== Your task ==
Here is the task for the records below: repeat exactly the lines from the one with "[PBEsol+D3(BJ)] C14H12N2O4 in" to the one with "[OFR2] GaRu2La in", both included, and nothing else.

== Exercise data ==
Q: What does PBE give for ordered Hf<sub>0.25</sub>Zr<sub>0.75</sub>O<sub>2</sub> in I-42m (-2.4% equibiaxial strain in (001))?
A: The strain perpendicular to the (001) plane is 1.211 %.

DFT results

[r2SCAN meta-GGA] PtGe3Ni2Si3 in Amm2, orthorhombic: V/N = 15.0 A^3/atom
[DFT (PBEsol)] CaLiH3 in Pm-3m, cubic: electron effective mass = 0.46 mₑ
[r2SCAN meta-GGA] SnAu6Pd in I4/mmm, tetragonal: V/N = 17.7 A^3/atom
[HSE06 hybrid DFT] Mn2CaCs2Te4 in C2/m, monoclinic: theoretical bandgap = 2.85 eV
[vdW-DF-cx] GaRu2W in P4/mmm, tetragonal: formation energy per atom = -0.16 eV atom⁻¹
[EAM (force field)] Al5CuAg2 in Cmmm, orthorhombic: V/N = 16.2 A^3/atom
[PET-OMAD-S (machine-learned potential)] As4Te3 in R-3m, -1.6% biaxial strain in the (0001) plane (remark: doubtful: it relaxed to a cell whose proportions differ from the given one's by over 8%): strain energy = 3.130 meV/atom, average in-plane stress (tensile positive) = -1.225 GPa
[DFT (PBEsol)] Al3In4Sb4As3 in Imm2, orthorhombic (remark: doubtful: the gap is so narrow that the bands may be inverted): electron effective mass = 0.03 mₑ
[r2SCAN meta-GGA] WCuO3F2 in P21/m, monoclinic, at 8 GPa: d_max from O to its first coordination shell = 1.888 angstrom, ΔV/V = -7.710 %
[DFT (PBEsol)] Al3Ga4P4As3 in Imm2, orthorhombic: GH = 45.87 GPa, Hill Young's modulus EH = 115.3 GPa, Poisson's ratio (Voigt–Reuss–Hill average) = 0.257, empirically estimated Vickers hardness = 6.927 GPa, speed of sound (longitudinal, polycrystalline) = 5.962 km/s
[DFT (PBEsol)] hcp nickel in P63/mmc, hexagonal: volumetric mass density = 9.378 g/cc, average nearest-neighbor distance = 2.443 angstrom, lattice parameter along the a axis = 2.443 angstrom, cell parameter along the c axis = 4.020 angstrom, average distance from the Ni site to its 12 nearest neighbors = 2.450 angstrom [experiment: a = 2.495, c = 4.048 Å (hcp, 298 K); Ni (cubic close-packed, Fm-3m): density 8.902 g/cm³ (298 K)]
[DFT (PBEsol)] HgCaKSb in P-43m, cubic: V/N = 30.1 A^3/atom
[PBEsol+D3(BJ)] C14H12N2O4 in P-1, triclinic, at 6 GPa (remark: doubtful): electron effective mass = 3.26 mₑ
[r2SCAN meta-GGA] ordered K0.5Na0.5CuS in Pnnm, orthorhombic: theoretical bandgap = 0.64 eV
[HSE06 hybrid DFT] Hg3Pb2SeTe4 in Immm, orthorhombic (remark: doubtful: it includes the strain energy of another functional's geometry): formation energy per atom = -0.21 eV atom⁻¹
[MS-PBEl] Ga6Co5V in Immm, orthorhombic, (010) plane strained biaxially by +3%: magnetic moment per atom = 0.35 μB per atom
[OFR2] GaRu2La in Cmcm, orthorhombic (remark: doubtful: it includes the strain energy of another functional's geometry): formation energy per atom = -0.28 eV atom⁻¹
[r2SCANh] AuSb3O6 in P2/m, monoclinic, at 10 GPa: theoretical bandgap = 1.35 eV
[r2SCAN meta-GGA] Al6WTi in C2/m, monoclinic, -0.5% uniaxial strain parallel to [100]: d_max from Ti to its first coordination shell = 2.833 angstrom, average transverse strain = 0.088 %
[HISS] CdI2-type titanium ditelluride, uniaxial strain ∥ [11-20]: +1%, transverse dimensions constant: theoretical bandgap = 0.00 eV [experiment: unstrained TiTe2 (P-3m1): band gap 0 eV (metallic, no gap)]
[HSE06 hybrid DFT] RuBa2LiO6 in I4/mmm, tetragonal, lattice fixed to that of LiSr2RuO6: theoretical bandgap = 0.00 eV
[r2SCAN meta-GGA] Zr2IrAu in Pmc21: V/N = 19.4 A^3/atom
[r2SCAN+D3(BJ)] AlZnV4C2 in P-6m2, hexagonal: density of states N(E) averaged over approximately EF ± 0.2 eV = 0.598 states/eV per atom
[HSE06+D3] C4H9NO4S in Pc, monoclinic: lattice parameter along the a axis = 6.977 angstrom, lattice constant b = 4.806 angstrom, cell parameter along the c axis = 12.14 angstrom, volumetric mass density = 1.537 g/cc, average nearest-neighbor distance = 1.144 angstrom, conventional unit cell angle β = 117.5 degrees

== Response to this task ==
[PBEsol+D3(BJ)] C14H12N2O4 in P-1, triclinic, at 6 GPa (remark: doubtful): electron effective mass = 3.26 mₑ
[r2SCAN meta-GGA] ordered K0.5Na0.5CuS in Pnnm, orthorhombic: theoretical bandgap = 0.64 eV
[HSE06 hybrid DFT] Hg3Pb2SeTe4 in Immm, orthorhombic (remark: doubtful: it includes the strain energy of another functional's geometry): formation energy per atom = -0.21 eV atom⁻¹
[MS-PBEl] Ga6Co5V in Immm, orthorhombic, (010) plane strained biaxially by +3%: magnetic moment per atom = 0.35 μB per atom
[OFR2] GaRu2La in Cmcm, orthorhombic (remark: doubtful: it includes the strain energy of another functional's geometry): formation energy per atom = -0.28 eV atom⁻¹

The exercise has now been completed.